Saturday, December 16, 2017

Pay revision of ICAR Scientists

Following approval of UGC pay revision by Government of India, ICAR set up committee for its adoption. The ICAR on its General Body held on November 2017, discussed and approved the seventh pay for the scientists of ICAR. The pay will be revised after approval of competent authority and on releasing order.

Friday, February 28, 2014

Retirement age of Central Government employees may be increased from 60 to 62

The Union Cabinet Committee may increase age of retirement by two years from 60 to 62 for all CG Employees…
It would be effect from 1st March 2014 and meeting will be held on 27th or 28th this month.
The Congress-led United Progressive Alliance (UPA) is likely to take a major decision of increasing the retirement age of Central government employees by two years, from 60 to 62 this week. This would be applicable from March 1.
It would be one of the major decisions to be taken by the Cabinet before the model code of conduct for the general elections kicks in. In the Thursday meeting, the Cabinet is also likely to recommend dates for the elections. These could be notified on March 5.
“The government may clear the increase in age this week,” said a source. It is likely to be a part of the terms of reference of the Seventh Pay Commission, expected to file its report in 2017. The panel, however, can recommend an interim relief through the move.
The increase in retirement age would be happening after 15 years. In 1998, it was increased to 60 from 58 following implementation of the Fifth Pay Commission. Experts said it would defer payment of retirement benefits. However, sources confirmed this would not be applicable for employees retiring on February 28.

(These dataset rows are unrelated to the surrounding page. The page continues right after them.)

Computed values

tetragonal NaZn2Al2 (I4/mmm, no. 139); DFT-PBE (remark: doubtful: it includes the strain energy of another functional's geometry); E_f: 0.10 eV per atom
TiMoN2 (Pmm2); DFT (LDA); E_f: -1.52 eV per atom
cubic Hg3Sb2 (Pn-3m, no. 224); PET-OMat-S (machine-learned potential); E_f: 0.20 eV per atom
orthorhombic Ta5CrC6 (Cmmm, no. 65); MACE-MPA-0 (machine-learned potential); E_f: -0.52 eV per atom
orthorhombic NaScZr2O6 (Pmm2, no. 25); DFT-PBEsol; E_f: -3.08 eV per atom
cubic perovskite lanthanum aluminate; DFT-PBE (remark: doubtful: it includes the strain energy of another functional's geometry); E_f: -3.35 eV per atom [observed: La2Al2O6 (R-3c): formation enthalpy = -3588 kJ/mol, or -3.7185 eV/atom (298 K)]
hexagonal InB3N4 (P-6m2, no. 187); PET-OMat-S (machine-learned potential) (remark: doubtful: it includes the strain energy of another functional's geometry); E_f: 0.79 eV per atom
monoclinic ZrGeSiO6 (P2, no. 3); DFT-PBE; E_f: -2.48 eV per atom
1. Co$_3$Hf (space group Pm$\bar{3}$m, no. 221): HSE06 (remark: doubtful: the run may have ended in a false, metastable or unconverged electronic or spin state) density of states within about 0.2 eV of the Fermi level 0.445 states/eV per atom, spin polarisation near the Fermi level 20.03 %, elastic constant C11 -207.9 GPa, elastic constant C12 119.9 GPa, elastic constant C44 -157.0 GPa, largest spin moment on one atom 1.386 μB
2. Hf$_2$Mo$_3$Ta (space group P4mm, no. 99): HSEsol density of states within about 0.2 eV of the Fermi level 0.758 states/eV per atom
3. AlPSc$_2$ (space group Cmcm, no. 63): PBEsol density of states within about 0.2 eV of the Fermi level 0.394 states/eV per atom, shear modulus (Hill average) 49.20 GPa, Young's modulus (Hill average) 123.6 GPa, Poisson's ratio (Hill average) 0.257, longitudinal speed of sound in a polycrystal 6.876 km/s, transverse speed of sound in a polycrystal 3.934 km/s
4. C$_4$HfNbTi$_2$ (space group P4mm, no. 99), in the Ti$_2$TaNbC$_4$ lattice: LDA density of states within about 0.2 eV of the Fermi level 0.253 states/eV per atom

Simulation summary

According to mBEEF, Ti2ZnGa (I4/mmm) has an electronic DOS in a window of about ±0.2 eV centered on the Fermi energy of 0.809 states/eV per atom and an average Fermi velocity of 3.294 10⁵ m/s.
According to LDA, Ag3 Ni2 (R-3m, No. 166) (in the unit cell of Pt2Ag3) has an electronic DOS in a window of about ±0.2 eV centered on the Fermi energy of 1.075 states/eV per atom, a spin polarization near the Fermi level of -51.88 % and a highest spin moment of any atom of 0.346 Bohr magnetons.
At the BEEF-vdW level, LaTi2CoIr (Cmcm) shows an electronic DOS in a window of about ±0.2 eV centered on the Fermi energy of 0.989 states/eV per atom.
At the HSE06 level, W5Ag (Cmmm) (+1% biaxial strain in the (001) plane) shows an electronic DOS in a window of about ±0.2 eV centered on the Fermi energy of 0.587 states/eV per atom, an energy difference ΔE with respect to the unstrained lattice of 4.792 meV atom⁻¹ and an average in-plane stress (tensile positive) of 4.580 GPa.
According to PBEsol, N1 Sc1 Ti1 (P-6m2, No. 187) has an electronic DOS in a window of about ±0.2 eV centered on the Fermi energy of 0.487 states/eV per atom, a G_VRH of 84.35 GPa, a modulus of elasticity (Hill average) of 208.8 GPa, an elastic tensor component C11 of 311.4 GPa, an elastic tensor component C12 of 80.77 GPa and an elastic tensor component C13 of 42.83 GPa.
According to MS-B86bl, C1 Ge2 Mo2 Sn1 (I-4m2, No. 119) has an electronic DOS in a window of about ±0.2 eV centered on the Fermi energy of 0.568 states/eV per atom.
According to vdW-DF2, ZrCdGa2 (P4/mmm) has an electronic DOS in a window of about ±0.2 eV centered on the Fermi energy of 0.366 states/eV per atom.
According to LDA, CaLaAuCu (F-43m) has an electronic DOS in a window of about ±0.2 eV centered on the Fermi energy of 0.665 states/eV per atom, an average Fermi velocity of 4.662 10⁵ m/s, a G_VRH of 24.93 GPa, a modulus of elasticity (Hill average) of 66.82 GPa, an elastic tensor component C11 of 98.74 GPa and an elastic tensor component C12 of 55.09 GPa.
According to SG4, As1 Ba1 Rh2 (R-3m, No. 166) has an electronic DOS in a window of about ±0.2 eV centered on the Fermi energy of 0.401 states/eV per atom and an average Fermi velocity of 4.435 10⁵ m/s.
According to r2SCAN, Ag1 Au1 Nb1 (Cmme, No. 67) has an electronic DOS in a window of about ±0.2 eV centered on the Fermi energy of 0.361 states/eV per atom.
At the optB88-vdW level, Ba1 Cu2 Mg2 (I4/mmm, No. 139) (in the unit cell of CaMg2Cu2) shows an electronic DOS in a window of about ±0.2 eV centered on the Fermi energy of 0.507 states/eV per atom.
At the HSE06 level, Ni1 Y1 Zn4 (R3m, No. 160) shows an electronic DOS in a window of about ±0.2 eV centered on the Fermi energy of 0.478 states/eV per atom.
According to rev-vdW-DF2, N3 Nb1 Ti2 (Immm, No. 71) has an electronic DOS in a window of about ±0.2 eV centered on the Fermi energy of 0.420 states/eV per atom.
According to BEEF-vdW, BaAl2Ge2 (I4/mmm) (remark: doubtful: it relaxed to a cell whose proportions differ from the given one's by over 8%) has an electronic DOS in a window of about ±0.2 eV centered on the Fermi energy of 0.217 states/eV per atom.
At the vdW-DF-cx level, Hf1 Ir1 Rh1 Sn1 (I-4m2, No. 119) shows an electronic DOS in a window of about ±0.2 eV centered on the Fermi energy of 0.427 states/eV per atom and an average Fermi velocity of 2.479 10⁵ m/s.
According to r2SCAN, Au3SnSb2 (I4/mmm) has an electronic DOS in a window of about ±0.2 eV centered on the Fermi energy of 0.395 states/eV per atom.
According to SG4, ordered LaTa0.5Nb1.5Au2 (C222, No. 21) has an electronic DOS in a window of about ±0.2 eV centered on the Fermi energy of 1.289 states/eV per atom.
At the HSE12s+SOC level, ordered Ta0.5Nb1.5Se (P4mm, No. 99) shows an electronic DOS in a window of about ±0.2 eV centered on the Fermi energy of 0.535 states/eV per atom.
At the optB88-vdW level, ordered Hf0.5Ti0.5Se2 (P2/m, No. 10) (-2% (100) biaxial strain) shows an electronic DOS in a window of about ±0.2 eV centered on the Fermi energy of 0.211 states/eV per atom, an energy difference ΔE with respect to the unstrained lattice of 8.197 meV atom⁻¹ and an average in-plane stress (tensile positive) of -2.762 GPa.
At the optB88-vdW level, Li1 Mo1 Ta2 (P4/mmm, No. 123) (in the unit cell of Ta2MoZn) shows an electronic DOS in a window of about ±0.2 eV centered on the Fermi energy of 0.803 states/eV per atom and an average Fermi velocity of 3.755 10⁵ m/s.
At the PBEsol level, La1 Pd1 Si2 Zn1 (I-4m2, No. 119) (in the unit cell of LaPdZnGe2) shows an electronic DOS in a window of about ±0.2 eV centered on the Fermi energy of 0.255 states/eV per atom.
At the HSE06 level, Ba1 Si1 (Cmcm, No. 63) shows an electronic DOS in a window of about ±0.2 eV centered on the Fermi energy of 0.169 states/eV per atom.
At the r2SCAN level, Al4 Sr1 Y1 (F-43m, No. 216) ((110) biaxial strain, ε∥ = +1%, ε⊥ = 0) shows an electronic DOS in a window of about ±0.2 eV centered on the Fermi energy of 0.544 states/eV per atom, an energy difference ΔE with respect to the unstrained lattice of 2.213 meV atom⁻¹ and an average in-plane stress (tensile positive) of 1.573 GPa.
At the r2SCAN level, Ge1 In1 Sr1 (C2/m, No. 12) shows an electronic DOS in a window of about ±0.2 eV centered on the Fermi energy of 0.186 states/eV per atom, an intraband plasma frequency ωp (isotropic average) of 2.663 eV and a ρ0λ averaged over transport directions of 50.20 10⁻¹⁶ Ω m².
the PbFCl-type BaFCl (100) surface (6.5 Å thick film) was studied in PBE0@PBE, where its electron affinity equals 0.70 eV.
Experiment gives ZnTe (F-43m) an electron affinity of 3.53 eV. Within HSE06@PBE, the (110) surface of ZnTe (F-43m) (6.4 Å film) is found to have an electron affinity of 3.47 eV.
Within DFT-PBE, Ca substituting for Sr in BaSrF4 (R-3m) (1 in 4) is found to have a substitution energy of 0.34 eV.
The (110) surface of NiRu (P4/mmm) (10.9 Å film) was studied in DFT-r2SCAN, where its work function equals 4.90 eV.
Within DFT-PBE, a neutral Si vacancy (V_Si) (next to 1 Ge and 3 Si) in Si7Ge (P-43m) (32-atom host supercell) (remark: doubtful: the moment doesn't fit the electron count, so bands are partly filled on this k-mesh) is found to have a net spin moment of the cell of 0.518 μB and a largest spin moment on one atom of 0.044 μB.
Neutral interstitial Si (Si_i) in Ti2Zr3Si3 (P63/mcm) (32-atom host supercell) was studied in DFT-PBE, where its largest shift of a host atom equals 0.144 Å.
the Cr2AsSb (100) surface (Pmn21) (7.3 Å thick film) was studied in PET-OMat-S (machine-learned potential), where its surface energy equals 0.98 J/m2.
ZnK4As2 (R-3m) was studied in PBEsol+D3(BJ), where its computed band gap equals 0.81 eV.
Within DFT-PBE, the CuMgAs (001) surface (P4/nmm) (6.2 Å thick film) (remark: doubtful: it includes the strain energy of another functional's geometry) is found to have a surface energy of 0.54 J/m2.
Within DFT (LDA), a neutral H interstitial in Mg3NP (Pnma) (40-atom cell, from the pure elements) (remark: doubtful: it includes the strain energy of another functional's geometry) is found to have a formation energy of 1.14 eV.
Within DFT-HSE06, a neutral Si-on-Ru antisite defect (Si_Ru) in FeSi-type RuSi (32-atom host supercell) (remark: doubtful: the step to a band edge, which was taken from another method's bands, may not hold here) is found to have a computed gap between filled and empty levels of 0.000 eV.
Within r2SCAN+SOC, a La substitutional on Y (La_Y) in C15 Al2Y (1 out of 8) is found to have a substitution energy of 0.37 eV.
In experiments on BN (hexagonal (h-BN), P63/mmc), the smallest direct gap is 6.4 eV (film, 300 K, photocurrent spectroscopy). the w-BN (11-20) surface (3.8 Å thick film) was studied in DFT-PBEsol, where its computed smallest direct gap equals 2.668 eV.
Within DFT (LDA), a neutral Al vacancy (site 2 of 5) in InAl5N6 (P3m1) (48-atom cell) (remark: doubtful: the moment doesn't fit the electron count, so bands are partly filled on this k-mesh) is found to have a net spin moment of the cell of 1.609 μB and a largest spin moment on one atom of 0.332 μB.
the Sn2Pb3SSe4 (11-20) surface (R3m) (8.5 Å thick film) was studied in DFT-HSE06, where its electron affinity equals 3.29 eV.
A neutral Sn vacancy (V_Sn) in SnZrHfSe6 (P3m1) (36-atom host supercell) was studied in PBE+D3(BJ) (remark: doubtful: the moment doesn't fit the electron count, so bands are partly filled on this k-mesh), where its net spin moment of the cell equals 1.556 μB and its largest spin moment on one atom equals 0.176 μB.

First-principles data

Formula, Symmetry, System, Theory, Remark, Result
SnFeNb6, Pm-3, "Al_Sn center, 1 out of 4", DFT-PBEsol, -, DOS within ~0.4 eV of E_F 0.994 states/eV per atom
GaIn3Mg4Ba2, C222, "Ag_In center (5-fold site), 1 out of 9", DFT-PBEsol, -, DOS within ~0.4 eV of E_F 0.602 states/eV per atom
Co3IrSi2, Pmc21, -, DFT-PBEsol, -, DOS within ~0.4 eV of E_F 0.872 states/eV per atom; spin polarization near E_F -7.22 %; largest local magnetic moment (spin contribution) 0.591 Bohr magnetons
V2ZrB2, I4/mmm, "Ta_V center, 1 out of 10", r²SCAN+SOC, -, DOS within ~0.4 eV of E_F 0.486 states/eV per atom
BaMg6Ag4, P-6m2, "neutral Mg vacancy (11-fold site), 33-atom cell", DFT-r2SCAN, -, DOS within ~0.4 eV of E_F 0.500 states/eV per atom
FeB-type ZrGe, -, "Al_Ge center, 1 out of 16", TM, -, DOS within ~0.4 eV of E_F 0.343 states/eV per atom
Ta3Ti5C4, R3m, "Hf_Ti center (site 1 of 3), 1 out of 20", DFT-PBEsol, -, DOS within ~0.4 eV of E_F 0.641 states/eV per atom
Mo3Cr6V3Ge4, P1, -, MS0, -, DOS within ~0.4 eV of E_F 0.603 states/eV per atom
Ni2UP2, I4/mmm, -, DFT-r2SCAN, -, DOS within ~0.4 eV of E_F 0.943 states/eV per atom; spin polarization near E_F 47.13 %; largest local magnetic moment (spin contribution) 2.118 Bohr magnetons
RhIr7, Fm-3m, -, TM, -, DOS within ~0.4 eV of E_F 1.002 states/eV per atom
CuSr2O2Cl2, I4/mmm, "neutral Vac_Cl center, calculated in a cell of 35 atoms", HISS, -, DOS within ~0.4 eV of E_F 0.074 states/eV per atom
WMoIrRh, Pmmm, -, WC, -, DOS within ~0.4 eV of E_F 0.577 states/eV per atom
TaCo2Ga, Fm-3m, -, DFT-r2SCAN, -, DOS within ~0.4 eV of E_F 0.217 states/eV per atom; spin polarization near E_F 88.24 %; largest local magnetic moment (spin contribution) 1.151 Bohr magnetons
Y8Sb3PTe4, R-3m, -, DFT-r2SCAN, -, DOS within ~0.4 eV of E_F 0.388 states/eV per atom
Hf3Ti2Ge3, P63/mcm, "Bi substituting for Ge, 1 in 12", DFT-r2SCAN, -, DOS within ~0.4 eV of E_F 0.543 states/eV per atom
PbHgTe2, P4/mmm, -, MS2, doubtful, DOS within ~0.4 eV of E_F 0.439 states/eV per atom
Computed values

crystal	space group	method	remark	result
Ni2Cu2InSn	P-6m2	PET-OMat-S (machine-learned potential)	-	elastic stiffness coefficient c44 19.41 GPa; Poisson's ratio (Voigt–Reuss–Hill average) 0.412
BaScSnF	No. 129	SevenNet-0 (machine-learned potential)	doubtful: it relaxed to a cell whose proportions differ from the given one's by over 8%	elastic stiffness coefficient c44 25.04 GPa; Poisson's ratio (Voigt–Reuss–Hill average) 0.358; speed of sound (longitudinal, polycrystalline) 3.995 km s⁻¹; polycrystalline transverse sound velocity 1.880 km s⁻¹; elastic-constant Debye temperature T_D 208.5 K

7th pay commission constituted

The Cabinet on Friday gave mandate to the 7th Pay Commission for revising salaries of over 50 lakh central government employees and remuneration of 30 lakh pensioners.
The move comes ahead of general elections due in April-May.
“The decision will result in the benefit of improved pay and allowances as well as rationalisation of the pay structure in case of Central Government employees and other employees included in the scope of the 7th Central Pay Commission (CPC),” an official statement said after the Cabinet meeting.
The Commission, it said, will make its recommendations within 18 months of the date of its constitution.
“It may consider, if necessary, sending interim reports on any of the matters as and when the recommendations are finalised,” said the release on CPC’s term of reference.
Headed by former Supreme Court Judge Ashok Kumar Mathur, the CPC has been asked to “examine, review, evolve and recommend changes that are desirable and feasible” regarding the principles that should govern the emoluments structure including pay, allowances and other facilities or benefits.
The recommendations, as per the terms of reference, have to be made while keeping in view the economic conditions in the country, need for fiscal prudence and the need to ensure that adequate resources are available for developmental expenditures and welfare measures.
The CPC’s report will be applicable on Central Government employees, All India Services, personnel of the Union Territories, officers and employees of the Indian Audit and Accounts Department, Members of regulatory bodies, officers and employees of the Supreme Court and personnel of Defence Forces.
The panel has also been asked to examine the “principles which should govern the structure of pension and other retirement benefits”, including revision of pension for those who have retired prior to the date of effect of these recommendations.
There are about 50 lakh central government employees, including those in defence and railways, and about 30 lakh pensioners.
The CPC has also been asked to provide the likely impact of the recommendations on the finances of the state governments (which usually adopt the recommendations with some modifications).
It has also been asked to keep in view the best global practices and their adaptability and relevance in Indian conditions while making the recommendations.
Oil Secretary Vivek Rae is full time Member of the Commission, while Rathin Roy (Director, NIPFP) is part-time Member and Meena Agarwal (OSD, Department of Expenditure) is Secretary.